Re: [RFC][PATCH] memcg: add valid check at allocating or freeing memory

[Date Prev][Date Next][Thread Prev][Thread Next][Date Index][Thread Index]

 



Hi.

On Fri, 24 Dec 2010 14:39:27 +0530
Balbir Singh <balbir@xxxxxxxxxxxxxxxxxx> wrote:

> * nishimura@xxxxxxxxxxxxxxxxx <nishimura@xxxxxxxxxxxxxxxxx> [2010-12-24 09:31:31]:
> 
> > Hi,
> > 
> > I know we have many works to be done: THP, dirty limit, per-memcg background reclaim.
> > So, I'm not in hurry to push this patch.
> > 
> > This patch add checks at allocating or freeing a page whether the page is used
> > (iow, charged) from the view point of memcg. In fact, I've hit this check while
> > debugging a problem on RHEL6 kernel, which have stuck me these days and have not
> > been fixed unfortunately...
• • • • •
» **TASKS FOR THIS EXERCISE**:
**a.** List the bracketed navigation labels that appear under the subject line of the memcg email, in order.
**b.** Answer these from the memcg email:
(i) What does the subject line say is added at allocating or freeing memory?
(ii) What date, time and UTC offset are given for the message Balbir Singh wrote?
(iii) On which kernel was a problem being debugged when the check was hit?
• • • • •
compound & case & method & remark & shortest Ru–Ru bond length [Å] & longest Ru–Ru bond [Å] & bond length between surface Ru and adsorbate Sn [Å] \\
\hline
bare Ru(0001) surface & surface Ru atom (bonded to 9 Ru, and to Sn of the adsorbate; level with the adsorbate-free surface's top heavy atom; one of 2 alike) beside intact adsorbed Sn(NMe2)4, θ = 0.99 nm⁻² & r²SCAN+rVV10 & partly dissociated, with a bond stretched by over 18%; at best metastable, as a reacted form is lower & 2.57 & 2.72 & 2.78 \\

At the PBEsol+SOC level, Pt2Pu (space group Fd-3m) shows a density of states within about 0.2 eV of the Fermi level of 2.255 states/eV per atom, a largest spin moment on one atom of 4.680 μB and a largest orbital moment on one atom, in size of 2.574 μB.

When InAsS (space group Pnma) is calculated with rev-vdW-DF2, the energy of formation is -0.34 eV/atom.
When Sn2Ba3 (space group P4_32_12) is calculated with HSE06, the theoretical least direct gap is 0.92 eV.
We ran ensemble Monte Carlo (on r2SCAN's valleys corrected by HSE06) on CuPt-ordered AlGaAs2 and found that its mean velocity of electrons over their first 50 nm at 100 kV/cm is 3.90 10⁷ cm/s and its drift velocity of electrons at 100 kV/cm is 1.01 10⁷ cm/s.
We ran rev-vdW-DF2 on Th2BI2 (space group R-3m) and found that its net moment is 0.00 μB/atom.
We ran Boltzmann equation in r2SCAN on SrZnO2 (space group Pnma) and found that its share of the lattice thermal conductivity that is tunnelling between modes at 300 K by the Boltzmann equation in r2SCAN is 6.30 %, its ratio of the best direction's lattice thermal conductivity to the worst's at 300 K by the Boltzmann equation in r2SCAN is 1.66, its lattice thermal conductivity in its worst direction at 300 K by the Boltzmann equation in r2SCAN is 3.90 W/(m K), its mean width of the phonons, as a share of their frequency, at 300 K by the Boltzmann equation in r2SCAN is 2.70 % and its mean lattice thermal conductivity in r2SCAN at 300 K is 5.22 W/(m K).
When the (111) surface of AlAsO3 (space group Pnma) is calculated with r2SCAN+rVV10, the surface energy is 0.58 J/m2.
We ran r2SCAN on the (104) surface of TiNb4Mo3 (space group P4/mmm) and found that its work function is 4.59 eV.
When SnIrTm (space group P-62m) is calculated with r2SCAN (remark: 4f moments left out), the net moment is 0.00 μB/atom.
When (CH7N4)2(C3H2N8) (space group P21) is calculated with r2SCAN, the density is 1.50 g/cm³, the energy above competing phases is 174 meV/atom and the cohesive energy is 4.15 eV/atom.
When strontium disilicide (space group P6/mmm) is calculated with r2SCAN, the spin polarisation of the current, negative for the minority spin is 0.00 %, the lowest plasma frequency of any direction is 3.30 eV, the highest plasma frequency of any direction is 6.89 eV, the resistivity times mean free path is 10.8 10⁻¹⁶ Ω m², the resistivity times mean free path, along the best axis is 8.1 10⁻¹⁶ Ω m² and the resistivity times mean free path, along the worst axis is 31.1 10⁻¹⁶ Ω m².
We ran r2SCAN on NbSc2 (space group C2/m) and found that its bulk modulus is 81 GPa.
When the (20-21) surface of ScIrGe (space group P-62m) is calculated with r2SCAN, the surface energy is 1.79 J/m2.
Simulation summary

When Cs2AgSbBr6 double perovskite (#225) ((001)-plane biaxial strain: -2%) is calculated with PET-OMat-S (machine-learned potential), the volume is 36 Å³/atom.
We ran DFT-PBEsol on hexagonal MoB2 (#194) ((11-20)-plane biaxial strain: +3%) and found that its volume is 10 Å³/atom. Experimentally, unstrained MoB2 (P6/mmm) has a volume of 8.27 Å³/atom (diffraction).
We ran DFT-PBEsol on Y3Au3Sb4 (I-43d) (+2.4% biaxial strain in the (001) plane) and found that its volume is 24 Å³/atom. Experiment gives unstrained Y3Au3Sb4 (I-43d) a volume of 23.66 Å³/atom (diffraction).
We ran DFT-PBEsol on orthorhombic ordered Si0.5Ge0.5 (#44) (-1.6% [100] uniaxial strain) and found that its volume is 21 Å³/atom.
We ran PBE+D3(BJ) on W2Mo2SSe7 (P3m1) (-0.8% biaxial strain in the (0001) plane) and found that its volume is 19 Å³/atom.
We ran MACE-MPA-0 (machine-learned potential) on ZrS2 (Pca21) and found that its volume is 20 Å³/atom.
We ran EAM (force field) on hcp Cu ((0001)-plane biaxial strain: +1%) and found that its volume is 12 Å³/atom. In experiments on unstrained Cu (Fm-3m), the volume is 11.83 Å³/atom (diffraction).
We ran DFT (r2SCAN) on cubic Na3Bi and found that its volume is 28 Å³/atom.
We ran PET-OMat-S+D3(BJ) (machine-learned potential) on ilmenite-type MgSnO3 (R-3) (at 3 GPa) and found that its volume is 11 Å³/atom.
When wurtzite LiF (P63mc) (-1% biaxial strain in the (0001) plane) is calculated with PET-OMAD-S (machine-learned potential), the volume is 10 Å³/atom. In experiments on unstrained LiF (Fm-3m), the volume is 8.17 Å³/atom (diffraction).
When rhombohedral Ag2Mn3VO8 (#166) is calculated with PET-OMat-S (machine-learned potential), the volume is 12 Å³/atom.
We ran DFT-PBEsol on rhombohedral PbSi7 (#160) and found that its volume is 22 Å³/atom.
When V5B2Si (I4/mcm) is calculated with DFT (r2SCAN), the volume is 11 Å³/atom. As measured, V5B2Si (I4/mcm) has a volume of 11.38 Å³/atom (diffraction).
We ran AM05 on wurtzite InSb (P63mc) and found that its volume is 35 Å³/atom. In the lab, InSb (F-43m) shows a volume of 33.85 Å³/atom (diffraction).
We ran DFT (r2SCAN) on orthorhombic VWO5 (#38) and found that its volume is 12 Å³/atom.
We ran PET-OMAD-S+D3(BJ) (machine-learned potential) on hexagonal ordered In0.5Ga0.5S (#187) (-0.75% [1-100] uniaxial strain) and found that its volume is 22 Å³/atom.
• • • • •
» **SOLUTIONS PER TASK**:
**a.**
- Date Prev
- Date Next
- Thread Prev
- Thread Next
- Date Index
- Thread Index

**b.**
(i) A valid check
(ii) Fri, 24 Dec 2010 14:39:27 +0530
(iii) The RHEL6 kernel